I have gotten a job counting their carcasses. Tagging the dead fish for species identification. Finding the redds they create to lay their eggs in, measuring them, identifying the species of fish that created them, recording it all for the Department of Fish and Game (I like that fish come first in that name). I will be working 4 ten hour days a week. Wearing a dry suit for most of that time. Do you know what a dry suit is? I didn't either. I have still never worn one. It is a goretex suit, I believe, that keeps you completely warm and dry while immersed in cold water, unlike a wetsuit, which keeps you warm and wet, and is much harder to put on and take off. I will be following creeks, climbing over logs, searching for evidence of salmon who have spawned. Tagging their corpses, measuring their redds. I will be keeping an eye out for wild edible mushrooms, too. Most of all, I will be seeing the drainages of Mendocino county come to life with the water brought on by winter. I will get to see these rivers go from calmly flowing creeks to swollen masses of moving water, silt, branches and energy. This is one of those jobs where during the interview they ask if you have experience working in inclimate weather conditions. I do. Funny thing is, I think I am actually looking forward to the rainy part of it. But ask me again in the spring.
I guess the whole point is, it's autumn. It's time for change. Leaves change (even here a bit), rain begins, fungus sprout, rivers begin to swell, fish begin to migrate. I seek difference in my life. Okay, no, really, I do that all the time. Maybe I am more of a Sagittarius than a Libra. Nah, here I am writing a blog. I seek creative outlet.

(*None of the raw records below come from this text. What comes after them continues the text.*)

Crystal	Space group	Method	Energy of mixing ΔE_mix (reference states: Sc2RuPd and Sc2FePd, both in space group P4/mmm) [meV per atom]
Sc8Fe3RuPd4	I4/mmm	r2SCAN meta-GGA	2.754
Sc8FeRu3Pd4	I4/mmm	r2SCAN meta-GGA	2.367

Simulation summary

Within r²SCAN, Fe2Pd3 (Cmcm, No. 63) is found to have a V_zz at the Fe nucleus of 0.64 ×10²¹ V/m² and an asymmetry parameter of the electric field gradient at Fe of 0.07. Within r2SCAN+U, Ra2UO4 (Pbam, No. 55) is found to have a V_zz at the Ra nucleus of -32.5 ×10²¹ V/m² and an asymmetry parameter of the electric field gradient at Ra of 0.26.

compound; space group; system; method; result
AlGdH₆; R3̄m; -; SCAN+rVV10; largest spin moment on one atom 6.836 μB
Nb3Mo5; Im-3m; neutral Nb vacancy, 32-atom cell; r2SCAN; "mean outward shift of the defect site's first shell of neighbours -0.038 Å; largest shift of a host atom 0.039 Å"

The reason I desire change in my life so often is that I am indecisive. Or who knows. Really maybe I am just a dreamer like my Mom and my bro have said. I acknowledge that I have this habit - I have no idea where I get it - of not being able to stick to one path for too long. In the most literal sense I am the type of hiker that hates having to return by the same route. I am always seeking a new path, though, in a both literal and figurative sense, I am always glad to arrive home again.
Happy autumn. Be the change you want to see in the world. Or in your life.